Nike Plus allows runners to coordinate their runs with music, obtain feedback throughout their run and view results within a customer extranet. Within the extranet Nike offers feedback to runners, allows them to engage in challenges, offers training advice and as you may expect, allows for the purchase of merchandise and music. Then things get very interesting...
Nike Plus has integration within Facebook and Twitter allowing a runner to update their status indicating they are embarking on a run. The update is triggered when the run starts. As the run progresses, the runner's social connections can "cheer" the runner on by liking or commenting on the status update. Any likes or comments to the status update actually trigger the runner's audio device to play a sound that indicates connections are supporting them during the run.
So - not only has Nike created a very valuable extranet, but they went well beyond the traditional bounds of customer service. By engaging a runner's connections within their social networking communities and allowing them to provide feedback to the runner directly in context of the activity - in context of connections that are meaningful to the runner, they have created an experience tied to the Nike brand that is extremely positive in every regard that the runner and their connections share.
It would be interesting to see what data Nike has around up-sell and cross-selling within this experience. It would also be interesting to see how Nike goes about using the information to boost customer satisfaction with their experience and ultimately the Nike brand.

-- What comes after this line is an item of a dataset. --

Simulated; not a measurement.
{"formula": "La8Ni2Ir", "space_group": "C2/m", "property": "magnetic ground state among collinear orders", "method": {"name": "r²SCAN", "program": "dft", "known_error": "On metals with no moment on V to Ni or in an f shell in our tests, it told rightly whether a magnet has a net moment or is an antiferromagnet in 4 of 7, gave moments to 7 of 18 that have no magnetic order, and made weak magnets' moments several times too large. Its competing phases and elements may have used any of our builds. Put on one zero, their energies agreed within 0.13 meV per atom in nine of ten, but about one magnetic run in fifty ended in another state."}, "notes": ["The moments are spins alone, and a site's is that within a sphere whose radius is about 0.4 of its atom's shortest bond.", "A label such as La1 counts that element's sites, in the structure's order.", "The values with spin–orbit coupling rest on a further run, with no atom moved and the spins started along c. All the others leave it out.", "The polarisation is averaged over about 0.1 eV."], "caution": "Some of these results are doubtful; see the notes after them.", "values": {"magnetic_order": "ferromagnetic", "kind_of_order_is_decided_in_this_method": false, "net_moment_μB_per_formula_unit": 0.92, "magnetisation_T": 0.03, "site_moments_μB": {"La1": 0.04, "La2": 0.05, "La3": -0.04, "La4": 0.06}, "spin_polarisation_at_fermi_level_percent": 5, "with_spin_orbit": {"net_spin_moment_μB_per_formula_unit": 0.88}, "without_it_on_the_same_k_points": {"net_spin_moment_μB_per_formula_unit": 0.93}, "list_of_orders": [{"order": "parallel spins", "energy_meV_per_magnetic_atom": 0}, {"order": "no moments", "energy_meV_per_magnetic_atom": 5.5}]}, "structure": {"cell": {"a": 19.314, "b": 3.963, "c": 9.216, "beta": 93.89}, "sites": [["La", "4i", 0.1009, 0, 0.547], ["La", "4i", 0.1535, 0, 0.962], ["La", "4i", 0.273, 0, 0.6701], ["La", "4i", 0.4866, 0, 0.7885], ["Ni", "4i", 0.3313, 0, 0.2695], ["Ir", "2a", 0, 0, 0]], "relaxed_in": "r²SCAN", "starting_structure": "a calculated one from the Alexandria database"}, "ground_state": {"method": "r²SCAN", "program": "dft", "energy_above_hull_meV_per_atom": 42}, "notes_on_the_results": {"notes": ["By their coarse meshes of k-points, the list's energies can be several meV off.", "The magnetic order is undecided, since the lowest states are too close to rank with confidence. One of them has no moments, and the values are for another. DFT often gives a metal weak moments that the real one lacks, so this one's may not be real.", "No state is clearly lower than this one, of those found from 11 collinear starts. The list's distances and energies, per La, are from rougher runs with fewer k-points, on the structure relaxed from parallel spins. With the two compared states relaxed and with the full k-points, the best other state lies 1.3 meV per La higher. One rougher run, whose opposed spins are slight within the atomic spheres, ended 3.6 meV per La above parallel spins, and isn't counted among the other states."]}}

Could something like this be helpful to your brand?
Above and Beyond
The examples above are meant to be thought provoking. Everyone's business has different key processes that may benefit innovative thinking that social collaboration can support and accelerate. Based on the trends above it is likely that the future of collaborative interaction will continue to move toward a user focused context where the boundaries of business continue to expand to include new participants outside of an organization, including extensive bi-directional interaction with customers and prospects that takes place within their existing contexts.